Managed to fix SolrCloudExampleTest by adapt SolrCLI.getSolrClient to use sysProp hostContext from tests if exists. This made the test pass, but now the BATS test for PostTool started failing. Reason was that it used SolrCli.getSolrClient(solrUrl) to get its client for doing commit, with the full http://localhost:8983/solr/mycollection url as base URL. Which no longer works (should it?). So I modified PostTool to instead extract collection name from URL, get a clinent with baseURL and call client.commit(myCollection).
BUILD SUCCESSFUL in 5m 10s (crave from laptop)
@janhoy, just looking again at this one, thanks for all the efforts!!!! This looks like it's ready to commit? However before I click "Squash and merge", I wanted to confirm with you!!
It’s the best I could do with my available time. I have NOT done a thorough review of all options in all tools, just fixed the ones causing test failures.
The windows script lacks tests so who knows what works or not? Perhaps we are able to do follow up work on that front?
If no one else are willing to do a more thorough manual review, I believe merging this as is, is better than not merging.
And very important: some of my commits may include fixes that should be forward ported to main. We should make a placeholder JIRA to research what that might be.
Good thoughts here @janhoy... I will leave this open for another day or so, and then look to commit it. I will put out an appeal to the dev mailing list when 9.7 release process starts asking for additional testing of bin/solr.cmd...
I filed SOLR-17371 for forward-porting.
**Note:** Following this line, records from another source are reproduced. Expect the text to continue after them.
Simulation summary

monoclinic Sc5Au3Ag2O10 in No. 12, nitrogen on the oxygen site (N_O); the study of a defect (r2SCAN, against HSE06's band edges, with one trapped carrier's self-interaction removed); defect formation energy at mid-gap under the most favorable growth conditions: 4.21 eV
monoclinic Ge7As6 in No. 12, indium on the germanium site (In_Ge); the study of a defect (r2SCAN, against HSE06's band edges); defect formation energy at mid-gap under the most favorable growth conditions: 0.92 eV
tetragonal AlInHgSiAs4 in No. 82, interstitial hydrogen atom (H_i); the study of a defect (r2SCAN, against HSE06's band edges); defect formation energy at mid-gap under the most favorable growth conditions: 1.26 eV
ScGaAl2N4 in Cmc21, C on N's site; the study of a defect (r2SCAN, against HSE06's band edges); defect formation energy at mid-gap under the most favorable growth conditions: 2.13 eV
Cu3PS4 in Pmn21, interstitial H; the study of a defect (r2SCAN+rVV10, against HSE06's band edges); defect formation energy at mid-gap under the most favorable growth conditions: 1.80 eV; ΔE_form(H_i, q = +1) at the VBM: 0.98 eV
orthorhombic MgYLaTeSe3 in No. 62, lithium on the magnesium site (Li_Mg); the study of a defect (r2SCAN, against HSE06's band edges, with one trapped carrier's self-interaction removed); defect formation energy at mid-gap under the most favorable growth conditions: 0.41 eV
tetragonal SnCuCsS3 in No. 124, nickel on the copper site (Ni_Cu); the study of a defect (r2SCAN, against HSE06's band edges); defect formation energy at mid-gap under the most favorable growth conditions: 0.77 eV
orthorhombic Hg4SeS3 in No. 31, interstitial hydrogen atom (H_i); the study of a defect (r2SCAN+rVV10, against HSE06's band edges); defect formation energy at mid-gap under the most favorable growth conditions: 0.43 eV
cubic Ga27AsN26 in No. 216, interstitial hydrogen atom (H_i); the study of a defect (r2SCAN, against HSE06's band edges); defect formation energy at mid-gap under the most favorable growth conditions: 1.70 eV
chalcopyrite BeSiAs2, interstitial hydrogen atom (H_i); the study of a defect (r2SCAN, against HSE06's band edges); defect formation energy at mid-gap under the most favorable growth conditions: 2.17 eV
Cu2BeGeS4 in I-42m, Cu vacancy; the study of a defect (r2SCAN+rVV10, against HSE06's band edges); defect formation energy at mid-gap under the most favorable growth conditions: 0.09 eV
tetragonal caesium azide, carbon on the nitrogen site (C_N); the study of a defect (r2SCAN+rVV10, against HSE06's band edges); defect formation energy at mid-gap under the most favorable growth conditions: 1.58 eV
hexagonal GaInTe2 in No. 186, interstitial hydrogen atom (H_i); the study of a defect (r2SCAN+rVV10, against HSE06's band edges); defect formation energy at mid-gap under the most favorable growth conditions: 1.44 eV
AgCu2TaSe4 in P-42m, interstitial H; the study of a defect (r2SCAN, against HSE06's band edges); defect formation energy at mid-gap under the most favorable growth conditions: 2.23 eV
orthorhombic CuAgSrTe2 in No. 62, interstitial hydrogen atom (H_i); the study of a defect (r2SCAN, against HSE06's band edges); defect formation energy at mid-gap under the most favorable growth conditions: 1.66 eV
rhombohedral SnCaTe2 in No. 166, interstitial hydrogen atom (H_i); the study of a defect (r2SCAN+rVV10, against HSE06's band edges); defect formation energy at mid-gap under the most favorable growth conditions: 1.56 eV
orthorhombic BeSi2CN2 in No. 36, vanadium on the beryllium site; the study of a defect (r2SCAN, against HSE06's band edges); defect formation energy at mid-gap under the most favorable growth conditions: 1.98 eV
monoclinic Ca2C3 in No. 12, nitrogen on the carbon site (N_C); the study of a defect (r2SCAN+rVV10, against HSE06's band edges); defect formation energy at mid-gap under the most favorable growth conditions: 0.04 eV
orthorhombic germanium disulphide, gallium on the germanium site (Ga_Ge); the study of a defect (r2SCAN+rVV10, against HSE06's band edges, with one trapped carrier's self-interaction removed); defect formation energy at mid-gap under the most favorable growth conditions: 0.35 eV
rhombohedral TiAlAcSrO6 in No. 160, interstitial gold atom (Au_i); the study of a defect (r2SCAN, against HSE06's band edges); defect formation energy at mid-gap under the most favorable growth conditions: 6.86 eV; interstitial incorporation energy of gold from its elemental phase, with the Fermi level at the centre of the band gap: 6.86 eV
rhombohedral ZnHoPO in No. 166, copper on the zinc site (Cu_Zn); the study of a defect (r2SCAN, against HSE06's band edges); defect formation energy at mid-gap under the most favorable growth conditions: -0.37 eV
rhombohedral AlInO3 in No. 148, interstitial hydrogen atom (H_i); the study of a defect (r2SCAN, against HSE06's band edges); defect formation energy at mid-gap under the most favorable growth conditions: 0.30 eV
rhombohedral RuTiO3 in No. 148, nitrogen on the oxygen site (N_O); the study of a defect (r2SCAN+rVV10, against HSE06's band edges); defect formation energy at mid-gap under the most favorable growth conditions: 1.84 eV
orthorhombic As4S36 in No. 21, phosphorus on the sulfur site (P_S); the study of a defect (r2SCAN+rVV10, against HSE06's band edges); defect formation energy at mid-gap under the most favorable growth conditions: 1.86 eV
BeCN2 in Cmc21, interstitial H; the study of a defect (r2SCAN+rVV10, against HSE06's band edges); defect formation energy at mid-gap under the most favorable growth conditions: 0.55 eV
tetragonal BeCdTe2 in No. 122, antimony on the tellurium site (Sb_Te); the study of a defect (r2SCAN+rVV10, against HSE06's band edges, with one trapped carrier's self-interaction removed); defect formation energy at mid-gap under the most favorable growth conditions: 0.21 eV
GeSi3C4 in I-42m, B on C's site; the study of a defect (r2SCAN+rVV10, against HSE06's band edges, with one trapped carrier's self-interaction removed); defect formation energy at mid-gap under the most favorable growth conditions: 2.06 eV
wurtzite beryllium telluride, interstitial hydrogen atom (H_i); the study of a defect (r2SCAN, against HSE06's band edges); defect formation energy at mid-gap under the most favorable growth conditions: 1.62 eV
trigonal Be4TeSe3 in No. 156, interstitial hydrogen atom (H_i); the study of a defect (r2SCAN+rVV10, against HSE06's band edges); defect formation energy at mid-gap under the most favorable growth conditions: 1.07 eV
tetragonal Mg2CuLiTe2I2 in No. 113, sodium on the magnesium site (Na_Mg); the study of a defect (r2SCAN, against HSE06's band edges, with one trapped carrier's self-interaction removed); defect formation energy at mid-gap under the most favorable growth conditions: 0.30 eV
orthorhombic Al3ScN4 in No. 65, interstitial copper atom (Cu_i); the study of a defect (r2SCAN, against HSE06's band edges); defect formation energy at mid-gap under the most favorable growth conditions: 5.17 eV; interstitial incorporation energy of copper from its elemental phase, with the Fermi level at the centre of the band gap: 5.17 eV
Ba3Sr9Bi4I4Br8 in P4/mmm, interstitial H; the study of a defect (r2SCAN, against HSE06's band edges, with one trapped carrier's self-interaction removed); defect formation energy at mid-gap under the most favorable growth conditions: 1.01 eV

| crystal | space group | case | functional | remark | result |
|---|---|---|---|---|---|
| ferroelectric t-BaTiO3(001) (P4mm) between (001)-oriented platinum plates with no voltage across them | - | 9 cation planes thick, ending in TiO2, fcc Pt strained to fit the film, abrupt single-domain model, polarity named as it started | PBEsol on r2SCAN+rVV10 geometries | not checked against measurements; the film is so thin that its interfaces distort its middle; the film lost most of its polarization as it relaxed; carriers spilled into the film in r2SCAN+rVV10, so barriers and fields reflect a pinned band edge, not the interface | E_z in the film (+z along the out-of-plane polarization) -0.3 MV/cm |
| α-quartz SiO2(0001) with 9.7 geminal silanols per nm² | - | surface O atom (bonded to H and Si, and to Ga of the adsorbate; donating an H bond to O; 0.2 Å below the adsorbate-free surface's top heavy atom) beside intact adsorbed GaMe3, coverage 0.70 per nm² | r2SCAN+rVV10 | - | r(O-H) 0.99 Å; r(O-Si) 1.63 Å; oxygen–gallium bond distance to the adsorbate 2.23 Å; H···O distance of the donated hydrogen bond 1.69 Å |
| reaction cyclo[CH2CH2CH2CH2CH2]* → cyclo[CH2CH2CH2CH2CH]* + H* on Si-terminated hexagonal MoSi2(10-11) | - | - | RPBE//rev-vdW-DF2 | the barrier may be too low, as DFT didn't follow the whole path; the reactant is unbound in this method, so this means little | E_TS − E_IS, with the adsorbed reactant as initial state 1.80 eV |
| amorphous InGaZnO4 | - | O atom (of a hydroxyl; neighbours Zn at 1.94 Å (which has 4 O), In at 2.15 Å (5 O), In at 2.30 Å (5 O); H at 1.016 Å; 1.02 Å from the defect) at interstitial H (charge +1; as a hydroxyl; nearest metals In at 2.5 Å, Ga at 2.5 Å, Zn at 2.5 Å, In at 2.5 Å and In at 3.0 Å) | DFT-r2SCAN | such values missed their lab check; a learned potential made the glass; the sign means little, as η is near 1 | nuclear quadrupole coupling constant C_Q of ¹⁷O 3.72 MHz; asymmetry parameter η of the electric field gradient tensor 1 |
| SiMe3Cl adsorbed on bare GaN(10-10) | - | coverage 1.01 per nm², reacted: split into SiC2H6Cl (on Ga and N) and CH3 (on Ga), 1 Si-C bond opened | ωB97M-V//r2SCAN+rVV10 | not checked against measurements; other products may be lower | reactive adsorption energy E_ads vs. gas-phase adsorbate (more negative = stronger binding) -2.94 eV |
| gaseous Al2Me6 | - | name: trimethylaluminium dimer | B2GP-PLYP-D3(BJ)//ωB97X-D3(BJ) | - | vertical ionization potential 9.56 eV; adiabatic ionisation potential (AIP) 8.39 eV |
| amorphous In-Ga-Zn oxide (In:Ga:Zn = 1:2:1) | - | O atom (bonded to 1 In and 2 Ga; 2.74 Å from the defect) at interstitial H (charge -1; as a hydroxyl; nearest metals Ga at 2.4 Å, Zn at 2.5 Å, Zn at 2.5 Å, In at 2.6 Å and Ga at 2.8 Å) | DFT-r2SCAN | not checked against measurements; a learned potential made the glass; metals trap two of the electrons, and in HSE06 such forms are almost never as stable as charge +1; without the cell's charged background, about 0.2 eV higher per unit of positive charge; with the core hole its sign may differ | O 1s XPS binding energy shift (initial-state approximation) referenced to the mean of all O sites in the defect-free film -0.01 eV; initial-state O 1s core-level binding energy shift relative to the same atom in the defect-free structure 0.13 eV |
| β-Si3N4 | P63/m | Mg on Si's site next to Si on N's site, charge -2, C1 but nearly Cs symmetry, local vibrational mode: the 4th highest of 4 found about its light atoms, mostly of atoms other than the defect's Mg, in a phonon gap | DFT-r2SCAN | further local modes may be missing | fractional contribution of a nearby silicon atom to the kinetic energy of the mode (3rd highest of 3 such contributions) 0.02 |
| gaseous tetracarbonylnickel (Ni(CO)4) | - | C atom (bonded to O and Ni; one of 4 alike), isolated molecule | r2SCAN on r2SCAN+rVV10 geometries | - | Bader charge on C in the ground state 1.02 e; Bader charge of C with the core hole (hole charge included) 0.53 e |
| F on O's site in amorphous Ga-Zn oxide (Ga:Zn = 5:1) | - | at an O site originally bonded to Ga at 1.87 Å, Ga at 1.93 Å, Ga at 1.95 Å | HISS | a learned potential made the glass; not checked against measurements; one site in one model; includes a lasting rearrangement of the glass | reaction energy ΔE for V_O (charge 0) + ½F2 → filled site (charge +1) with E_F at the conduction band minimum (negative if favourable) -4.11 eV; reaction energy ΔE for V_O (charge +2) + ½F2 → filled site (charge +1) with E_F at the conduction band minimum (negative if favourable) -5.59 eV |
| O-doped wurtzite Al0.67Sc0.33N with O on 6.25% of anion sites and charge-compensating vacancies on 2.08% of cation sites | - | stress-free, Al31Sc16N45O3 SQS supercell, one configuration, monodomain | DFT-HSE06 | not checked against measurements | piezoelectric tensor component e33 2.36 C/m2; piezoelectric tensor component e31 -0.66 C/m2; piezoelectric tensor component e15 -0.23 C/m2; e31,f -2.09 C/m2 |
| amorphous indium gallium zinc oxide with an atomic ratio of In:Ga:Zn = 5:1:3 | - | 96 O atoms, defect-free, melt-quenched sample 1 | DFT-r2SCAN | not checked against measurements; a learned potential made the glass | one-sigma scatter of initial-state 1s BE shifts among O atoms 0.39 eV; minimum initial-state O 1s binding energy shift relative to the mean -0.89 eV; most positive initial-state O 1s chemical shift from the average binding energy of these oxygen atoms 1.18 eV |
| the intermediate in the aqueous cleavage of the Ge-Si bond of GeH2(SiH3)-SiH3 (a cluster model of SiGe) by F⁻ | - | 3 further explicit waters, etchant at 1 mol/L, direct path with no adduct; at this point: with the bond broken and a new group on the center | ωB97M-V/SMD//B3LYP-D4 | - | IAO charge on the central Ge atom 0.69 e; IAO partial charge of the leaving silicon atom -0.29 e |
| gas-phase dissociative electron attachment e⁻ + SnMe2I → SnMeI⁻ + CH3 | - | - | PBE0-D3(BJ)//ωB97X-D3(BJ) | not checked against measurements | thermochemical threshold at 0 K 0.02 eV |
| amorphous indium gallium zinc oxide with an atomic ratio of In:Ga:Zn = 2:1:1 | - | O atom (bonded to 2 In and 2 Zn at 1.98 to 2.31 Å), defect-free, melt-quenched sample 4 | DFT-r2SCAN | such values missed their lab check; a learned potential made the glass; the sign means little, as η is near 1 | nuclear quadrupole coupling constant C_Q of ¹⁷O -1.33 MHz; asymmetry parameter η of the electric field gradient tensor 0.96 |
| GaMe3 adsorbed on bare monoclinic HfO2(-111) | - | coverage 0.76 × 10¹⁴ cm⁻², molecular state | RPA+rSE@PBEsol//r2SCAN+rVV10 | not checked against measurements | binding energy to the surface (negative if bound) -1.56 eV |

Also synced PR branch with branch_9x.
This fails:
./gradlew :solr:core:test --tests "org.apache.solr.cloud.SolrCloudExampleTest.testLoadDocsIntoGettingStartedCollection" -Ptests.jvms=96 "-Ptests.jvmargs=-XX:TieredStopAtLevel=1 -XX:+UseParallelGC -XX:ActiveProcessorCount=1 -XX:ReservedCodeCacheSize=120m" -Ptests.seed=44FFA474CD768986 -Ptests.timeoutSuite=600000! -Ptests.file.encoding=UTF-8
however this passes:
./gradlew :solr:core:test --tests "org.apache.solr.cloud.SolrCloudExampleTest.testLoadDocsIntoGettingStartedCollection"
okay, it fails on that tests.seed value. How can I step through the test in intellij with that seed value?
looks like logic to identify a nodename assumes one _ and we have two _ chars!